◆ Goal of the exercise
Using the blog post about a school hymn below, answer these questions in full sentences.
1. Which school did the writer attend from 1963 to 1970?
2. To what place do Elvis fans make pilgrimages, according to the blog post?
3. Besides the school assembly, what did the writer think about in connection with a dental practice?

◆ Document passage

----

The Pilgrim's Progress
- Chris Barrow
- Apr 3, 2023
- 2 min read

From 1963 to 1970 I attended Burnage Grammar School in South Manchester (which became "comprehensive" Burnage High School half way through my stay).
In the grammar school days, every morning we attended Assembly. Every pupil and teacher in the main school hall.
After the housekeeping for the day, we were invited to accompany the school's head music teacher on the piano as we sang the school hymn, adapted from John Bunyan's "Pilgrim's Progress" (written in 1684 and revised in 1906 to calm down the references to hobgoblins and fiends in the original).
There was grudging acceptance that we had to plough our way through this antiquated piece of Christianity and I've no doubt that if any recording survived the noise of a couple of hundred tired young men mumbling the words, it would not move the spirit.
However, after all these years I recently revisited the hymn, after discussing the topic with a client.
What struck me was the concept of "pilgrimage" - a traveller on a journey to enlightenment.
Even though the term has been hijacked by the Christian faith, there are pilgrims in every major world faith and even outside of religion - Elvis fans who make pilgrimages to Graceland.
Pilgrims are searching for answers from either their inside and/or their outside, and the Master or Lord in question doesn't have to be a deity, it can simply be a set of beliefs about what's right and wrong in the world. We can be secular pilgrims just as easily.
I thought about my school assembly all those years ago - and then about the morning huddle in a dental practice.
Just as many tired people, perhaps begrudgingly taking part - and yet perhaps, deep down, a point is made - that by reminding ourselves of our core values every day, we might just remember to do our best and feel proud of what we do.
Did you have a school hymn?
He who would valiant be
’Gainst all disaster,
Let him in constancy
Follow the Master.
There’s no discouragement
Shall make him once relent
His first avowed intent
To be a pilgrim.
Who so beset him round
With dismal stories,
Do but themselves confound,
His strength the more is.
No foes shall stay his might
Though he with giants fight;
He will make good his right
To be a pilgrim.
Since, Lord, Thou dost defend
Us with Thy Spirit,
We know we at the end
Shall life inherit.
Then fancies flee away!

----

◆ Record set
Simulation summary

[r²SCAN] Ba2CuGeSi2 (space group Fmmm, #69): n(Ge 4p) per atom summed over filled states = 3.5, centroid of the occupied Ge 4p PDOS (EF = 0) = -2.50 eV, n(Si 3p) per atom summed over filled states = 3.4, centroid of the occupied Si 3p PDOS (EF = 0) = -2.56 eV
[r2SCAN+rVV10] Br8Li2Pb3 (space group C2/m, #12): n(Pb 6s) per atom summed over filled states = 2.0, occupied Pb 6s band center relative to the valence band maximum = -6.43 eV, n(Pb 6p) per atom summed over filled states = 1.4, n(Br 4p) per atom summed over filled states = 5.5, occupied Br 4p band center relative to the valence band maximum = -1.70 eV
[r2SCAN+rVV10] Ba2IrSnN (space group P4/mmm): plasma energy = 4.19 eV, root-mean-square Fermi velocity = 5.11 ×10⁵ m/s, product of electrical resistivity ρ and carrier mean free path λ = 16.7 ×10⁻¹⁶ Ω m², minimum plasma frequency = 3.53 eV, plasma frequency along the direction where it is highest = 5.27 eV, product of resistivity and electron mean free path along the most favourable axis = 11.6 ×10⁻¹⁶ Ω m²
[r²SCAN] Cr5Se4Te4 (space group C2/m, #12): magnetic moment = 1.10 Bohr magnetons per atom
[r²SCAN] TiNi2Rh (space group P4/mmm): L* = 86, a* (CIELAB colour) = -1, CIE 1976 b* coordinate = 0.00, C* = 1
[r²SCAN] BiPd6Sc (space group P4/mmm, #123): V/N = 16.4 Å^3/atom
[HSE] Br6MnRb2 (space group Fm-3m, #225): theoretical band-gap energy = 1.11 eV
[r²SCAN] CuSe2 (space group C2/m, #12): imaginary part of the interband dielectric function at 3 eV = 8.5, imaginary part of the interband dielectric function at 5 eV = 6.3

----

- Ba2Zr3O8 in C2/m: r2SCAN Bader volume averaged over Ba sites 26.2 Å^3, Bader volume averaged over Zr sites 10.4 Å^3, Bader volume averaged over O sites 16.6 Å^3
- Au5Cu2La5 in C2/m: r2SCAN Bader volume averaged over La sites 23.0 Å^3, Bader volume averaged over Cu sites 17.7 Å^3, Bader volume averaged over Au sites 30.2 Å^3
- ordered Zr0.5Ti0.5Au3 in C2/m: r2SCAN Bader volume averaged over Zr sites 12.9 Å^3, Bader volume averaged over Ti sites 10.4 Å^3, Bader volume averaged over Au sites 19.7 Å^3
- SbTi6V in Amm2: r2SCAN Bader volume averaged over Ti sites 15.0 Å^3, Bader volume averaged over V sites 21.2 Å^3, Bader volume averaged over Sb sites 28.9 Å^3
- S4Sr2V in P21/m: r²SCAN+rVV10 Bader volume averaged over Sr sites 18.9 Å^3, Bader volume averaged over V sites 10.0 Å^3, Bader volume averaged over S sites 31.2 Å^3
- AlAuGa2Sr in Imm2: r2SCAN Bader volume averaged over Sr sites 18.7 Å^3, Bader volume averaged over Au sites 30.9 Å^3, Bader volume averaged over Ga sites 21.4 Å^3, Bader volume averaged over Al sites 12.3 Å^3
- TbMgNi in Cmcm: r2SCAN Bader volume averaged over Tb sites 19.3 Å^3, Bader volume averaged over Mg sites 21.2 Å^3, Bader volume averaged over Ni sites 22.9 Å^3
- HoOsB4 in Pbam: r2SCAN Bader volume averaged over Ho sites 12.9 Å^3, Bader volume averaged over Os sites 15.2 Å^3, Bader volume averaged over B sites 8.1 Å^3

----

◆ Exercise response
1. The writer attended Burnage Grammar School in South Manchester, which became "comprehensive" Burnage High School halfway through the writer's stay.
2. Elvis fans make pilgrimages to Graceland.
3. The writer thought about the morning huddle in a dental practice.